Exercise brief –
Your task is to reproduce exactly the lines that run from the beginning of the data through the line where "r2SCAN: meta-GGA DFT" appears.

Dataset entries
-- Opening Marker --
Tetragonal CaCrS2 from first principles

CaCrS2 was modelled from BaCrS2 (Pmmn) by replacing Ba by Ca.

PBEsol: plane-wave DFT (VASP), gave the structure
PET-OMat-S: machine-learned potential, relaxed for itself
r2SCAN: meta-GGA DFT (VASP), relaxed for itself

Computing times, on virtual CPUs of a shared AMD EPYC server
Method | k-points | One run
PBEsol (VASP) | 8×8×4 | not given
r2SCAN (VASP) | 8×8×4 | not given
PET-OMat-S | n/a | under 1 s on 1 CPU
PBEsol+DMFT (w2dynamics) | 8×8×4 | 8.6 min on 8 CPUs
One run is the wall time to compute the 8-atom cell from scratch, at fixed geometry with those k-points, plus any analysis of its bands, orbitals and charges, which differs between methods. DMFT's k-points and times are for primitive cells, which can have fewer atoms, and one run covers its bands and all the iterations of its loop.

A machine-learned potential finds that this structure, once disturbed, distorts and gains at least 69 meV per atom. The formation energy's elemental references include the S8 molecule. The anisotropy is the energy with the spins across an axis, as a mean over such directions, less that with them along it. Here that axis is the crystal's main axis of symmetry. It is the spin-orbit part alone, with no dipolar or shape energy, for a perfectly ordered crystal at 0 K, from the magnetic force theorem on a finer k-mesh than the one listed (in the first method, 15×15×8). In tests on 17 metals, PBEsol gave the measured sign for 16, but came within a factor of two for only 10. A semiconductor whose gap it closes can get the wrong sign, as MnTe did. The spins were started parallel, and another order may lie lower.

The crystal is tetragonal (P4/nmm). Its primitive cell in POSCAR format:
CaCrS2
1.0
4.3648 0 0
0 4.3648 0
0 0 8.4693
S Cr Ca
4 2 2
Direct
0.5 0.5 0
0 0 0
0.5 0 0.3617
0 0.5 0.6383
0.5 0 0.0891
0 0.5 0.9109
0 0.5 0.3174
0.5 0 0.6826

Property | Method and value
Formation energy (eV/atom) | PBEsol gives −1.120, PET-OMat-S gives −1.110, r2SCAN gives −1.423
Spin moment per atom (μB) | PBEsol gives 0.91, r2SCAN gives 1.00
Volume per atom (Å³) | PBEsol gives 20.17, PET-OMat-S gives 21.63, r2SCAN gives 21.79
Magnetocrystalline anisotropy (positive for an easy axis), in meV/atom | PBEsol gives 0.040

It has no band gap in PBEsol, and the states at the Fermi level are mainly Cr d. Dynamical mean-field theory (PBEsol+DMFT in w2dynamics; U = 4.5 eV and J = 0.7 eV on Cr d; a static U of 3 eV on S p) describes the paramagnet at 600 K. Such results depend on U and J, and some true Mott insulators stay metals. The paramagnet is a bad metal, in which d electrons of Cr scatter too strongly to form quasiparticles, so it has no mass enhancement. It has unscreened d moments of up to 3.6 μB.

At 0 K, PET-OMat-S finds it unstable against strain.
-- Closing Marker --
Expected answer –
Tetragonal CaCrS2 from first principles

CaCrS2 was modelled from BaCrS2 (Pmmn) by replacing Ba by Ca.

PBEsol: plane-wave DFT (VASP), gave the structure
PET-OMat-S: machine-learned potential, relaxed for itself
r2SCAN: meta-GGA DFT (VASP), relaxed for itself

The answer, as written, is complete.